Why? Because with a single lease and a solidarity clause, one flatmate leaving blocks everyone. You have to find a replacement accepted by all, sign an amendment, etc. With individual leases, each tenant is autonomous. If one leaves, the others continue paying their share without being affected.
The downside: in case of unpaid rent, I cannot turn to the other flatmates to cover the defaulter’s share. I accept this risk. In two years, I have had only one month of unpaid rent, and the tenant settled after a formal notice.
Each lease provides for an individual rent, a rental guarantee of 2 months in a blocked account, and a reference to the flatshare agreement for communal living rules.
The first months: organised chaos
The 4 rooms were rented within 3 weeks via Immoweb and Facebook groups. Profiles: two master’s students, a young professional on a permanent contract, an expat on a 12-month assignment. Rents: 540, 560, 600 and 620 EUR depending on the size and exposure of the room. Total: 2,320 EUR.
The first 3 months were chaotic. No flatshare agreement, no clear rules. Tensions rose quickly: cleaning not done, noise in the evening, fridge “hogged” by a single flatmate.
I believed that, as adults, the flatmates would organise themselves. That is wrong. Without written rules, everyone has their own definition of “clean” and “reasonable”. The flatshare agreement is not optional: it is an absolute necessity.
In December 2022, I drafted a 4-page flatshare agreement: cleaning schedule, noise rules, use of spaces, visitor management, replacement procedures. Each new flatmate signs it upon moving in. Since then, conflicts have decreased drastically.
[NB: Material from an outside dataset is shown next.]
[DFT-r2SCAN] Sn2Ni2CoS2 (No. 12) (remark: doubtful: it includes the strain energy of another functional's geometry): mixing energy relative to Ni3Sn2S2 and Co3Sn2S2 in the R-3m structure = 3.831 meV atom⁻¹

Simulation summary

According to DD-RSH-CAM, a neutral lead-on-iron antisite (site 2 of 2) in PbFe$_2$P$_4$O$_{14}$ [P$\bar{1}$] (42-site supercell) (remark: not the ground state; doubtful) has a computed largest energy gap near the Fermi level of 2.242 eV.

Managing turnover: the reality of shared housing
In 2 years, I have had 6 flatmate changes across 4 rooms. This is the normal pace in Brussels shared housing, especially with student or expat profiles.
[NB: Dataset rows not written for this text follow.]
According to DFT-HSE06, Cd3P2O8 in #2 has a Θ_D (elastic) of 284.7 K.

According to RPA@r2SCAN, MgIn2SnN4 in #121 has a heat of formation of -0.2 eV/atom.

At the r2SCAN+rVV10 level, WTa2S2Se2Te2 in #156 shows a heat of formation of -0.7 eV/atom.

According to DFT-PBEsol, La6Al2NO in #225 (-3% biaxial strain in the (110) plane, other dimensions held) (remark: doubtful) has a DOS within ~0.2 eV of E_F of 0.445 states/eV per atom.

According to PET-OMAD-S (machine-learned potential), MgCdSn2Sb4 in I-4 has a bulk modulus K of 44 GPa.

At the DFT-r2SCAN level, Fe2CoPd3Ni2 in #160 (at 1.5 GPa) shows a volumetric change of -0.778 %.

At the PET-OMAD-S (machine-learned potential) level, CaPdO3 in #186 shows an average volume per atom of 13 Å³/atom.

According to MACE-MPA-0 (machine-learned potential), Sc5In3 in #193 has a heat of formation of -0.4 eV/atom.

According to HISS, Au2BiSe in R-3m has a calculated band gap of 0.0 eV.

At the DFT-PBEsol level, YHfTaO6 in #163 shows a second-order elastic constant C33 of 170.4 GPa, a second-order elastic constant C44 of 80.23 GPa, a Poisson's ratio (Hill) of 0.296, a longitudinal wave velocity of the polycrystalline aggregate of 5.818 km/s, a speed of sound (shear waves, polycrystal) of 3.133 km/s and a Θ_D (elastic) of 443.1 K.

According to PET-MAD-S 1.6 (machine-learned potential), TiRh4Zn2Ge in P4/mmm has a second-order elastic constant C44 of 81.18 GPa, a Poisson's ratio (Hill) of 0.328, a longitudinal wave velocity of the polycrystalline aggregate of 5.235 km/s, a speed of sound (shear waves, polycrystal) of 2.651 km/s and a Θ_D (elastic) of 369.6 K.

According to r2SCAN-L, CsCl-type CoSi in Pm-3m (-4.5% biaxial strain in the (001) plane, other dimensions held) has a magnetic moment of 0.3 Bohr magnetons per atom.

Each departure follows the same process:
- The flatmate gives notice (3 months for a primary residence lease)
- I publish the ad immediately
- Exit inventory with the departing tenant
- Possible room touch-up (200 to 400 EUR)
- Entry inventory with the new tenant
The average time between two tenants: 8 days. I had only one long vacancy (5 weeks) for a basement room with little natural light. I ended up lowering the rent by 40 EUR to make it attractive.
To reduce turnover, I now favour profiles on permanent contracts or long-term leases. Students often leave after 10-12 months. Professionals stay an average of 18 months. It makes a real difference in terms of stability and rotation costs.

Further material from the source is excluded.